== About this task ==
All of the data below needs to be set down again, exactly as shown.

== Supplied material ==

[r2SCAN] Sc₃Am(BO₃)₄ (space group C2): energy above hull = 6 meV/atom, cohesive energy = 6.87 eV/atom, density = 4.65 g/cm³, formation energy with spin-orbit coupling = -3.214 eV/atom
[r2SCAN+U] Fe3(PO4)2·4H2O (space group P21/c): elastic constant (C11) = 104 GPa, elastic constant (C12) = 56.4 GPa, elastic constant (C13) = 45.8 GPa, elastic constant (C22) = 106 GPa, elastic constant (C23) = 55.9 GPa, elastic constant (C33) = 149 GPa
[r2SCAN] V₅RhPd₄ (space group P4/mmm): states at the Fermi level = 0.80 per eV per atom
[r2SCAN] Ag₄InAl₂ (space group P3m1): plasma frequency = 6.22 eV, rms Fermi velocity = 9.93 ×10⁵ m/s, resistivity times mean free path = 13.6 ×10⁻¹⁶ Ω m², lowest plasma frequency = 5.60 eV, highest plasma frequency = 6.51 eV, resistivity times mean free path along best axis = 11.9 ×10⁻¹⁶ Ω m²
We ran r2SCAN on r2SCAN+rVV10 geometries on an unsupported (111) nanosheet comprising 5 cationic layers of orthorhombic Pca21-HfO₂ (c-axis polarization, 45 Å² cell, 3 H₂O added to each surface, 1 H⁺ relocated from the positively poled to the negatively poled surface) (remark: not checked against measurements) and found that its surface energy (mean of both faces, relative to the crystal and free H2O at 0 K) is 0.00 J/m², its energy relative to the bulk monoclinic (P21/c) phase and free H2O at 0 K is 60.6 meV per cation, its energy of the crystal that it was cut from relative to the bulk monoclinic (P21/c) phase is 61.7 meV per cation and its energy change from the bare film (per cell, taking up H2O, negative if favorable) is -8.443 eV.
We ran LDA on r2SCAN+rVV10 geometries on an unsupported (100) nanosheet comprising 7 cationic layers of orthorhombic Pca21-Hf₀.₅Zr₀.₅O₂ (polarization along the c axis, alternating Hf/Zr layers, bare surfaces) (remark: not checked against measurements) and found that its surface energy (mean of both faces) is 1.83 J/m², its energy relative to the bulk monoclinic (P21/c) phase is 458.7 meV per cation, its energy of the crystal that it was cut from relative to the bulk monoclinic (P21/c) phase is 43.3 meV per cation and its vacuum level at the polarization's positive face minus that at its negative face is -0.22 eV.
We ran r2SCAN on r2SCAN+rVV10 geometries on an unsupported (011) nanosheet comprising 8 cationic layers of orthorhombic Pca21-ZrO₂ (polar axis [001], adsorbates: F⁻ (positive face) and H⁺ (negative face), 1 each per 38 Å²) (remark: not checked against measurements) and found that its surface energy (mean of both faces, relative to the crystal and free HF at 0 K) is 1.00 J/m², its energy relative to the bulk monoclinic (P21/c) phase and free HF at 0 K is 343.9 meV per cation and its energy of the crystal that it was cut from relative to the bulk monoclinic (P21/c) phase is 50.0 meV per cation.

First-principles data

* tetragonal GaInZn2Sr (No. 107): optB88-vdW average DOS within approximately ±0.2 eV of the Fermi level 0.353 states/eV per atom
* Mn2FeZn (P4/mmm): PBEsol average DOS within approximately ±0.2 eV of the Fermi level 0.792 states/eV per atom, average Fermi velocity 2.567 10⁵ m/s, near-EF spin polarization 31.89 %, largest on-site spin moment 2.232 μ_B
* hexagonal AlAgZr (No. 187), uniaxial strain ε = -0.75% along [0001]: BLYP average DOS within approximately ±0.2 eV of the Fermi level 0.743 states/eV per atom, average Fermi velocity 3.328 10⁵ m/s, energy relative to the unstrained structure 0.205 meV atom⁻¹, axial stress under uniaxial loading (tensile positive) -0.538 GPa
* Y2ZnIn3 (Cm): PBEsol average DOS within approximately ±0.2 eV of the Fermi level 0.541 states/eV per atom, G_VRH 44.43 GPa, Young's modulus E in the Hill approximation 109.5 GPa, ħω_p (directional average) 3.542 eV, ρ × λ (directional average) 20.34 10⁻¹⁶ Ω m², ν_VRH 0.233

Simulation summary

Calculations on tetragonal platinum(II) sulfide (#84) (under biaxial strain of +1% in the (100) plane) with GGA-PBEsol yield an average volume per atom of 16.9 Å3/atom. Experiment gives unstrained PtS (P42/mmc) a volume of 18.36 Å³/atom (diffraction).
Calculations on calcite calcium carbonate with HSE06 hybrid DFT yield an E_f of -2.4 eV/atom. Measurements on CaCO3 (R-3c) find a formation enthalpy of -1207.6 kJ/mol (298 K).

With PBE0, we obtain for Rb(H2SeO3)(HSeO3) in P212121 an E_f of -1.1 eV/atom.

== Task output ==
[r2SCAN] Sc₃Am(BO₃)₄ (space group C2): energy above hull = 6 meV/atom, cohesive energy = 6.87 eV/atom, density = 4.65 g/cm³, formation energy with spin-orbit coupling = -3.214 eV/atom
[r2SCAN+U] Fe3(PO4)2·4H2O (space group P21/c): elastic constant (C11) = 104 GPa, elastic constant (C12) = 56.4 GPa, elastic constant (C13) = 45.8 GPa, elastic constant (C22) = 106 GPa, elastic constant (C23) = 55.9 GPa, elastic constant (C33) = 149 GPa
[r2SCAN] V₅RhPd₄ (space group P4/mmm): states at the Fermi level = 0.80 per eV per atom
[r2SCAN] Ag₄InAl₂ (space group P3m1): plasma frequency = 6.22 eV, rms Fermi velocity = 9.93 ×10⁵ m/s, resistivity times mean free path = 13.6 ×10⁻¹⁶ Ω m², lowest plasma frequency = 5.60 eV, highest plasma frequency = 6.51 eV, resistivity times mean free path along best axis = 11.9 ×10⁻¹⁶ Ω m²
We ran r2SCAN on r2SCAN+rVV10 geometries on an unsupported (111) nanosheet comprising 5 cationic layers of orthorhombic Pca21-HfO₂ (c-axis polarization, 45 Å² cell, 3 H₂O added to each surface, 1 H⁺ relocated from the positively poled to the negatively poled surface) (remark: not checked against measurements) and found that its surface energy (mean of both faces, relative to the crystal and free H2O at 0 K) is 0.00 J/m², its energy relative to the bulk monoclinic (P21/c) phase and free H2O at 0 K is 60.6 meV per cation, its energy of the crystal that it was cut from relative to the bulk monoclinic (P21/c) phase is 61.7 meV per cation and its energy change from the bare film (per cell, taking up H2O, negative if favorable) is -8.443 eV.
We ran LDA on r2SCAN+rVV10 geometries on an unsupported (100) nanosheet comprising 7 cationic layers of orthorhombic Pca21-Hf₀.₅Zr₀.₅O₂ (polarization along the c axis, alternating Hf/Zr layers, bare surfaces) (remark: not checked against measurements) and found that its surface energy (mean of both faces) is 1.83 J/m², its energy relative to the bulk monoclinic (P21/c) phase is 458.7 meV per cation, its energy of the crystal that it was cut from relative to the bulk monoclinic (P21/c) phase is 43.3 meV per cation and its vacuum level at the polarization's positive face minus that at its negative face is -0.22 eV.
We ran r2SCAN on r2SCAN+rVV10 geometries on an unsupported (011) nanosheet comprising 8 cationic layers of orthorhombic Pca21-ZrO₂ (polar axis [001], adsorbates: F⁻ (positive face) and H⁺ (negative face), 1 each per 38 Å²) (remark: not checked against measurements) and found that its surface energy (mean of both faces, relative to the crystal and free HF at 0 K) is 1.00 J/m², its energy relative to the bulk monoclinic (P21/c) phase and free HF at 0 K is 343.9 meV per cation and its energy of the crystal that it was cut from relative to the bulk monoclinic (P21/c) phase is 50.0 meV per cation.

First-principles data

* tetragonal GaInZn2Sr (No. 107): optB88-vdW average DOS within approximately ±0.2 eV of the Fermi level 0.353 states/eV per atom
* Mn2FeZn (P4/mmm): PBEsol average DOS within approximately ±0.2 eV of the Fermi level 0.792 states/eV per atom, average Fermi velocity 2.567 10⁵ m/s, near-EF spin polarization 31.89 %, largest on-site spin moment 2.232 μ_B
* hexagonal AlAgZr (No. 187), uniaxial strain ε = -0.75% along [0001]: BLYP average DOS within approximately ±0.2 eV of the Fermi level 0.743 states/eV per atom, average Fermi velocity 3.328 10⁵ m/s, energy relative to the unstrained structure 0.205 meV atom⁻¹, axial stress under uniaxial loading (tensile positive) -0.538 GPa
* Y2ZnIn3 (Cm): PBEsol average DOS within approximately ±0.2 eV of the Fermi level 0.541 states/eV per atom, G_VRH 44.43 GPa, Young's modulus E in the Hill approximation 109.5 GPa, ħω_p (directional average) 3.542 eV, ρ × λ (directional average) 20.34 10⁻¹⁶ Ω m², ν_VRH 0.233

Simulation summary

Calculations on tetragonal platinum(II) sulfide (#84) (under biaxial strain of +1% in the (100) plane) with GGA-PBEsol yield an average volume per atom of 16.9 Å3/atom. Experiment gives unstrained PtS (P42/mmc) a volume of 18.36 Å³/atom (diffraction).
Calculations on calcite calcium carbonate with HSE06 hybrid DFT yield an E_f of -2.4 eV/atom. Measurements on CaCO3 (R-3c) find a formation enthalpy of -1207.6 kJ/mol (298 K).

With PBE0, we obtain for Rb(H2SeO3)(HSeO3) in P212121 an E_f of -1.1 eV/atom.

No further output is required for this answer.